The interiors have been similarly transformed, demonstrating in this instance that a minor plan change can make a huge impact.
The wall that separated the formal and informal living areas on the main living floor has been excised so that the entire floor functions as one large, informal living area, enhanced by daylight streaming in from both ends through the bigger windows. With today’s buyers eschewing drama for function, EYA flattened the sloped ceiling in the third floor master suite so that the fourth floor now fills out the entire building footprint and features a 10-foot deep terrace across the front, a large open “loft” that can be used for entertaining and an optional third bedroom and bath.
Besides their easy adaptability to changing tastes, these narrow-width townhouses have proved their worth to EYA in others ways as well. The width, which is narrow for the Washington market, combined with clever land planning, has enabled the firm to build more houses on a given site and achieve unusually high densities. This has facilitated partnerships with local governments to create new communities with a two-thirds/one-third — two-thirds market-rate housing (often a very high-end product) and one-third affordable housing owned and maintained by the local housing authority.
The current version of Brookfield’s Waverly is a more nuanced transformation of a single family house, whose enduring popularity has stemmed in part from the compactness of its plan and a lack of pretension, said Gregg Hughes, Brookfield’s General Sales and Marketing Manager for the Washington area. “It’s not so imposing from the street, and it is larger than it appears to be with a lot more square footage than you sense from the front door,” he said.
First built in 1993, the original Waverly typified the D.C. market with its 2,500-square-foot size, four bedroom count, and traditional styling, but its unusually open first floor plan added a contemporary flare with columns and ceiling treatments defining the must-have-for-resale formal living and dining areas on the front. An eat-in kitchen family room ran across the back with a study tucked in between the family room and the garage. The second floor had four bedrooms.
Fast forward to 2013 and the 2,590-square-foot Waverly is still the same basic four-bedroom house, but the interiors are bathed in sunlight from windows that are about 25 percent bigger and most buyers purchase the optional, 4-foot rear extension and a much smaller side extension that brings the size to about 3,100 square feet, the current sweet spot for single family homes in the Washington area, according to Dan Fulton, a housing consultant who has studied the D.C. market for more than 20 years. The added square footage accommodates the general preferences of today’s buyers and a new buyer demographic in many markets in the U.S., including the Washington area: foreign-born buyers with relatives who regularly visit for several months each year.

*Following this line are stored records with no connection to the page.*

Relaxed structures: Cc Cu2SiS3(010) on Pm-3m BaSnO3(110)

2 cells of Cu2SiS3(010) on 3 of BaSnO3(110), with [101] along [1-11]; the film is strained by −0.7% and −2.8% in the plane and +1.2% along its normal. The learned potential PET-MAD placed the film on the substrate, for up to three pairs of terminations. DFT then relaxed up to 6 Å on each side of the interface, with the rest of the substrate held and the rest of the film rigid, and the same atoms of each slab alone.

The interface (21 Ba, 32 Cu, 63 O, 48 S, 16 Si and 21 Sn atoms), relaxed in r2SCAN+rVV10:
201
Lattice="4.1233 5.8312 0 -8.2465 5.8312 0 0 0 56" pbc="T T F"
O -6.184 4.471 6.825
O -2.061 4.47 6.825
O 2.063 4.471 6.825
Ba -4.122 5.684 7.833
Ba 0.001 5.684 7.833
Ba -4.122 11.515 7.833
O 0.001 2.621 7.977
O -4.122 8.452 7.977
O 0.001 8.452 7.977
Sn -2.06 2.974 8.074
Sn 2.063 2.974 8.074
Sn -2.06 8.805 8.074
O -6.185 7.136 9.273
O -2.061 7.136 9.273
O 2.062 7.136 9.273
O -2.065 4.23 9.645
O 2.058 4.23 9.645
O -2.065 10.061 9.645
O -0.001 0.017 10.904
Sn -6.185 5.826 10.908
O -4.124 5.848 10.904
Sn -2.062 5.826 10.908
O -0.001 5.848 10.904
Sn 2.061 5.826 10.908
Ba -0.002 2.889 10.955
Ba -4.126 8.72 10.955
Ba -0.003 8.72 10.955
O -2.062 1.458 12.377
O -6.185 4.373 12.377
O -2.062 4.373 12.377
O 2.062 4.373 12.377
O -6.185 7.289 12.377
O -2.062 7.289 12.377
Ba 0 0 13.835
O -4.123 2.916 13.835
Sn -2.062 2.916 13.835
O 0 2.916 13.835
Sn 2.062 2.916 13.835
Ba -4.123 5.831 13.835
Ba 0 5.831 13.835
O -4.123 8.747 13.835
Sn -2.062 8.747 13.835
O -2.062 1.458 15.293
O -6.185 4.373 15.293
O -2.062 4.373 15.293
O 2.062 4.373 15.293
O -6.185 7.289 15.293
O -2.062 7.289 15.293
O 0 0 16.75
Ba -4.123 2.916 16.75
Ba 0 2.916 16.75
Sn -6.185 5.831 16.75
O -4.123 5.831 16.75
Sn -2.062 5.831 16.75
O 0 5.831 16.75
Sn 2.062 5.831 16.75
Ba -4.123 8.747 16.75
O -2.062 1.458 18.208
O -6.185 4.373 18.208
O -2.062 4.373 18.208
O 2.062 4.373 18.208
O -6.185 7.289 18.208
O -2.062 7.289 18.208
Ba 0 0 19.666
O -4.123 2.916 19.666
Sn -2.062 2.916 19.666
O 0 2.916 19.666
Sn 2.062 2.916 19.666
Ba -4.123 5.831 19.666
Ba 0 5.831 19.666
O -4.123 8.747 19.666
Sn -2.062 8.747 19.666
O -2.062 1.458 21.124
O -6.185 4.373 21.124
O -2.062 4.373 21.124
O 2.062 4.373 21.124
O -6.185 7.289 21.124
O -2.062 7.289 21.124
O 0.012 5.848 22.543
Ba 0.003 2.929 22.575
Sn -6.18 5.824 22.595
O -4.129 5.808 22.595
Sn -2.048 5.826 22.568
Sn 2.049 5.833 22.573
O 4.12 5.83 22.591
Ba -4.105 8.738 22.555
Ba -0.014 8.738 22.563
O -1.95 4.373 24.028
O -2.077 7.288 23.964
O 2.02 4.407 24.053
O 2.093 7.228 24.125
O -6.23 7.266 24.105
O -6.211 4.459 24.174
O -4.128 2.96 25.232
O -4.117 8.728 25.242
Ba -0.02 0.058 25.407
Sn -2.111 2.938 25.478
O 0.024 2.857 25.548
Sn 2.097 2.975 25.471
Ba -4.05 5.911 25.474
Sn -2.046 8.686 25.503
Ba -0.064 5.812 25.587
O -2.451 4.475 26.802
O -1.839 7.249 26.814
O 2.443 4.389 26.964
S -2.808 10.253 27.86
S -2.449 1.811 28.001
S -4.931 7.517 28.028
Si -4.91 9.636 28.215
Si -2.167 3.975 28.332
Cu -0.612 7.042 28.409
S -0.251 4.7 28.591
Cu -6.602 6.365 28.864
Cu -1.394 9.527 29.396
S -3.538 4.551 29.855
Cu -3.906 6.77 29.983
Cu 2.371 6.783 30.007
S 2.767 4.568 30.072
S -1.728 7.525 30.312
S 0.437 1.625 30.364
Cu 0.648 3.858 30.451
Cu -2.741 3.935 31.913
Si -6.722 6.87 32.05
Si -0.569 6.961 31.973
S -4.716 7.443 32
S 1.449 7.505 31.96
S -0.597 4.731 32.135
Cu -4.686 9.67 32.056
S -2.585 10.52 32.109
S 0.443 1.819 33.8
S -1.618 7.65 33.8
Si -5.683 4.023 33.911
Si 0.502 4.023 33.911
S -3.683 4.588 33.901
S 2.502 4.588 33.901
Cu -3.742 6.834 33.953
Cu 2.443 6.834 33.953
S -0.552 4.589 35.625
S -2.613 10.42 35.625
Cu -6.837 6.839 35.69
Cu -0.652 6.839 35.69
Cu -2.719 3.926 35.83
Cu -4.78 9.757 35.83
S -4.674 7.507 35.896
S 1.511 7.507 35.896
Si -1.557 1.108 37.608
S 0.443 1.671 37.62
Cu 0.38 3.917 37.568
Si -3.619 6.939 37.608
S -1.619 7.502 37.62
Cu -1.681 9.748 37.568
S -3.682 4.735 37.722
S 2.503 4.735 37.722
S -4.711 7.65 39.398
S 1.474 7.65 39.398
Si -2.591 4.023 39.509
S -0.591 4.588 39.5
Si -4.652 9.854 39.509
S -2.652 10.419 39.5
Cu -6.834 6.834 39.551
Cu -0.649 6.834 39.551
S -3.644 4.589 41.223
S 2.541 4.589 41.223
Cu -3.744 6.839 41.289
Cu 2.441 6.839 41.289
Cu 0.373 3.926 41.429
Cu -1.688 9.757 41.429
S 0.48 1.676 41.494
S -1.582 7.507 41.494
Cu -2.712 3.917 43.166
Si -6.711 6.939 43.207
Si -0.526 6.939 43.207
S -4.711 7.502 43.218
S 1.474 7.502 43.218
Cu -4.774 9.748 43.166
S -0.59 4.735 43.32
S -2.651 10.566 43.32
S 0.459 1.815 45.014
S -1.603 7.646 45.014
Si 0.486 4.025 45.117
S -3.687 4.58 45.098
S 2.498 4.58 45.098
Si -1.576 9.856 45.117
Cu -3.743 6.842 45.158
Cu 2.442 6.842 45.158
S -0.572 4.604 46.814
S -2.634 10.435 46.814
Cu -6.885 6.886 47.031
Cu -0.7 6.886 47.031
S -4.655 7.556 47.099
S 1.529 7.556 47.099
Cu -2.808 4.098 47.172
Cu -4.869 9.929 47.172
Cu 0.807 3.628 48.234
Cu -1.255 9.459 48.234
Si -3.294 6.505 48.284
Si 2.891 6.505 48.284
S 0.439 1.605 49.046
S -1.622 7.437 49.046
S -3.682 4.691 49.184
S 2.503 4.691 49.184

The strained slab of Cc Cu2SiS3(010) alone (32 Cu, 48 S and 16 Si atoms), relaxed in r2SCAN+rVV10:
96
Lattice="4.1233 5.8312 0 -8.2465 5.8312 0 0 0 34.56" pbc="T T F"
S -4.688 7.575 6.653
S 1.495 7.575 6.652
S -0.563 4.493 6.781
S -2.624 10.327 6.779
Si -2.241 3.565 7.565
Cu -6.399 6.522 7.576
Cu -0.216 6.521 7.576
Si -4.301 9.397 7.564
S -3.618 4.643 8.725
S 2.569 4.644 8.724
Cu -3.802 7.004 8.656
Cu 2.383 7.006 8.655
Cu 0.369 3.935 8.791
Cu -1.696 9.765 8.789
S 0.485 1.661 9.029
S -1.578 7.491 9.029
Cu -2.702 3.91 10.664
Si -6.705 6.921 10.736
Si -0.52 6.921 10.736
S -4.694 7.479 10.741
S 1.491 7.479 10.74
Cu -4.764 9.742 10.664
S -0.554 4.706 10.821
S -2.616 10.538 10.822
S 0.461 1.797 12.521
S -1.6 7.628 12.521
Si 0.519 4.001 12.632
S -3.666 4.566 12.622
S 2.519 4.566 12.622
Si -1.542 9.832 12.632
Cu -3.724 6.812 12.674
Cu 2.461 6.812 12.674
S -0.534 4.567 14.346
S -2.596 10.398 14.346
Cu -6.819 6.817 14.411
Cu -0.634 6.817 14.411
Cu -2.701 3.904 14.552
S -4.657 7.485 14.617
S 1.528 7.485 14.617
Cu -4.763 9.735 14.552
S 0.461 1.649 16.341
Cu 0.398 3.895 16.289
Si -3.601 6.917 16.33
Si 2.584 6.917 16.33
S -1.601 7.48 16.341
Cu -1.664 9.726 16.289
S -3.665 4.713 16.443
S 2.52 4.713 16.443
S -4.693 7.628 18.119
S 1.492 7.628 18.119
Si -2.573 4.001 18.23
S -0.573 4.566 18.221
Si -4.635 9.832 18.23
S -2.635 10.397 18.221
Cu -6.816 6.812 18.273
Cu -0.632 6.812 18.273
S -3.627 4.567 19.945
S 2.558 4.567 19.945
Cu -3.726 6.817 20.01
Cu 2.458 6.817 20.01
S 0.497 1.654 20.216
Cu 0.391 3.904 20.15
S -1.564 7.485 20.216
Cu -1.67 9.735 20.15
Cu -2.694 3.895 21.888
Si -6.694 6.917 21.928
Si -0.509 6.917 21.928
S -4.693 7.48 21.94
S 1.491 7.48 21.94
Cu -4.756 9.726 21.888
S -0.572 4.713 22.042
S -2.634 10.544 22.042
S 0.477 1.792 23.735
S -1.585 7.624 23.735
Si 0.504 4.003 23.838
S -3.669 4.558 23.819
S 2.516 4.558 23.819
Si -1.558 9.834 23.838
Cu -3.726 6.82 23.88
Cu 2.459 6.82 23.88
S -0.555 4.582 25.535
S -2.616 10.413 25.535
Cu -6.867 6.864 25.752
Cu -0.683 6.864 25.752
S -4.638 7.534 25.82
S 1.547 7.534 25.82
Cu -2.79 4.076 25.893
Cu -4.852 9.907 25.893
Cu 0.824 3.606 26.955
Si -3.277 6.483 27.005
Si 2.908 6.483 27.005
Cu -1.237 9.437 26.955
S 0.457 1.583 27.767
S -1.604 7.414 27.767
S -3.664 4.669 27.905
S 2.521 4.669 27.905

The first floor powder room and study have morphed into a bedroom suite for long-term visitors and the family room area is bigger. The formal dining room is still inviolate (even if it’s only used 3 or 4 times a year for holidays and special family occasions), but some buyers have enclosed the living room and use it as a home office. The additional area on the second floor expands the master bedroom and relocates the master bath to the rear; the old location for the master bath is now a loft for kids’ games and household computer use.
A common feature in parts of the US where there is no basement, including Texas and Florida, this is new for the Washington market and increasingly popular as buyers demand useable space instead of the dramatic but useless volume in the two story family rooms and foyers of the 1990s and early 2000s, said Melissa Jonas, a housing consultant with Fairfax, Virginia-based Metro Study.